*Task statement*
Using the notes below on how to study the Socratic chapters, explain why making flashcards from every chapter in order is not considered an efficient way to learn. Keep it to one or two sentences.

*Page excerpt*
····················
- 2025-07-09
- See Resisting the urge to switch to logic or rhetoric for the reasoning here
What should I do?
Lazy but slow way → make flashcards from every chapter, in order
- The benefit of this approach is that you don’t have to use your brain much, lol
- But it’s not a very targeted/efficient/prioritised way to learn, e.g. identifying the top 3 chapters to get a deeper understanding of first, vs “I guess I’ll make flashcards from all 200 pages”
Identify specific chapters
Here are the chapters:
- The Socratic Problem
- Method vs. Doctrine
- Elements of the Method
- The Socratic Function
- Question and Answer
- The Elenchus
- Consistency
- Systole and Diastole
- Analogies
- Socratic Rules for Dialogue
- Ignorance
- Aporia
- Socratic Goods
- Socratic Ethics
- Socrates and the Stoics
- Socrates and the Skeptics
- Finding Principles
- Testing Principles
- EPILOGUE: Socratic Rules of Engagement
Here’s my reorganised version
1. Meta → the “why”, the profundity
- The Socratic Problem (ch.1)
····················
*Supplied entries*
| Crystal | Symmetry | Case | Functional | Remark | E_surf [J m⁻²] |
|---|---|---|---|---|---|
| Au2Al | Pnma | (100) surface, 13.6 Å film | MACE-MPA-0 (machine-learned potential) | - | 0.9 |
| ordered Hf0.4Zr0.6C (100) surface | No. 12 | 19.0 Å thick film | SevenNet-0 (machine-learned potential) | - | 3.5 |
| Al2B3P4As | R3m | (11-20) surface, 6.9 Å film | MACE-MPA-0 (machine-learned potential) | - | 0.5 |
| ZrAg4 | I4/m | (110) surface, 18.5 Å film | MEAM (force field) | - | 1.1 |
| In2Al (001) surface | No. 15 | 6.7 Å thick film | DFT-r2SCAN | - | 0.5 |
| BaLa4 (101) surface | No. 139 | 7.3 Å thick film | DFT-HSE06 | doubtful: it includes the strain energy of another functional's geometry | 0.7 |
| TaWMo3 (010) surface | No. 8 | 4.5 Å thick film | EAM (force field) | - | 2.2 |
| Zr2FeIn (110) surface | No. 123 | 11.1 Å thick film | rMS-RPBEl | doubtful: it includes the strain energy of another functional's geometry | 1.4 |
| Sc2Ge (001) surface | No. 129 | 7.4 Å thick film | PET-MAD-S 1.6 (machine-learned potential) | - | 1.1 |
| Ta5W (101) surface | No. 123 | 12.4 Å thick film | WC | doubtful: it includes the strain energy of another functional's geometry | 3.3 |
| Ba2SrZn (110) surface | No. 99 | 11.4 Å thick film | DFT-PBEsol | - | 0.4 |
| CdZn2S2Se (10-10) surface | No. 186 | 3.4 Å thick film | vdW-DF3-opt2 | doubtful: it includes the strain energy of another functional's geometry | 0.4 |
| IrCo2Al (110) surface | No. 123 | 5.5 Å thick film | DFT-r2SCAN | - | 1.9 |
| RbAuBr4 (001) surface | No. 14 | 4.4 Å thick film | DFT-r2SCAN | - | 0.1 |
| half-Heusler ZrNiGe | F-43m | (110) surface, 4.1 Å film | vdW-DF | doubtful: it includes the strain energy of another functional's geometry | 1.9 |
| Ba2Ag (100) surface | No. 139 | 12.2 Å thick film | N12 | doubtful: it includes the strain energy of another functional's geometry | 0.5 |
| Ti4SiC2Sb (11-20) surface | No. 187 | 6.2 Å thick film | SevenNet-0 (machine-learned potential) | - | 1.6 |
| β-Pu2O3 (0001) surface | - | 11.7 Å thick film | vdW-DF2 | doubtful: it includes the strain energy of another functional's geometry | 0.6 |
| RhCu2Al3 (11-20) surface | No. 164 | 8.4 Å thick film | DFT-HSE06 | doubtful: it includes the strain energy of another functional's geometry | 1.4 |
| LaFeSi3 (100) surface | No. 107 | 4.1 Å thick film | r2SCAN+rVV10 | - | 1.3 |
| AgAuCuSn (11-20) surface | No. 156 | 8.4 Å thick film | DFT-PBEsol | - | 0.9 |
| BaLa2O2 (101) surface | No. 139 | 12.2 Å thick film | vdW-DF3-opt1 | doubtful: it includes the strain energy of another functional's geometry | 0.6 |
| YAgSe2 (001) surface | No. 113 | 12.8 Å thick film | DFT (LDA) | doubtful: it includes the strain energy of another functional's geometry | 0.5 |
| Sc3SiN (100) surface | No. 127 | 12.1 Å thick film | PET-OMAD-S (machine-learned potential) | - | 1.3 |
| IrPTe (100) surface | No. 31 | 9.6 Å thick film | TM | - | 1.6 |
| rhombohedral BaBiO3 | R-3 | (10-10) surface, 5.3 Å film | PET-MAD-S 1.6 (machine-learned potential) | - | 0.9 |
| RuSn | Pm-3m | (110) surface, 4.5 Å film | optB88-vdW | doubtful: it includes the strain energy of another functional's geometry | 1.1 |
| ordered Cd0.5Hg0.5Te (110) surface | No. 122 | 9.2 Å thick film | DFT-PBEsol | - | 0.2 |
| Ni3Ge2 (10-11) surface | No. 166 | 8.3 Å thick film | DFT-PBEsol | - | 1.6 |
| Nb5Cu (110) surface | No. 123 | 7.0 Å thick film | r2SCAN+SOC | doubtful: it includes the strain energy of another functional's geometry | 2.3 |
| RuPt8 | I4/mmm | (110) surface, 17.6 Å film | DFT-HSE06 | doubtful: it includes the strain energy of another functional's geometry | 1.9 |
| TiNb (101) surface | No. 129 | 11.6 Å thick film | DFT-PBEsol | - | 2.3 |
····················
*Completed exercise*
Making flashcards from every chapter in order is not very targeted or prioritised, because it means working through all 200 pages. It does not single out, for example, the top 3 chapters to understand more deeply first.